The Bill, if passed, effectively incorporates the existing PSI disclosures obligations under the Listing Rules into the new provisions of the Securities and Futures Ordinance (Cap 571) (the "SFO"). The SFC will become responsible for the investigation of suspected breach of PSI disclosure obligations in place of SEHK, with considerably wider statutory-backed enforcement mechanism, including the authority to impose a HK$8 million fine against incompliant List Co and/or officers.  

Under the Bill, a List Co must disclose "inside information" as soon as reasonably practicable after such information has come to its knowledge, unless one of the "Safe Harbour" exceptions of "inside information" applies.  

Determined objectively, inside information refers to a specific information that is about the List Co, the List Co's shareholder, or List Co's listed securities (or their derivatives), which is not generally known to those persons who are accustomed to or who would likely deal in the List Co's listed securities, but which would likely to have a material effect to the price of the List Co's listed securities if such information were to become generally known.
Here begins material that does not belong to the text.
{"compound": "Ir₃Co₃Ti₂", "space_group": "Im-3m", "method": "ML-r2SCAN meta-GGA", "plasma frequency [eV]": 3.84}
{"compound": "C₂₈H₃₂ClCuN₈S₄", "space_group": "I-4", "method": "ML-r²SCAN+rVV10", "mh [mₑ]": 22.5}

This definition is essentially the same as the current definition of "relevant information" which applies to insider dealing under the SFO.  

Inside information must be disclosed to the public "as soon as reasonably practicable". List Co must take all steps necessary in the circumstances.  

Under the Bill, if a disclosure-breach committed by the List Co is attributable to an officer's failure to take proper safeguards, or intentional / reckless / negligence conduct, the relevant officers are equally liable.

The "Safe Harbour" disclosure exceptions include, inter alia, when disclosure of such information would violate an order of a court; or, when the information is an incomplete proposal or negotiation or a trade secret.

With potentially severe penalties at stake, it is recommended that List Cos should ensure that adequate internal system/control be established in place so that all prospective inside information be properly attended to and handled.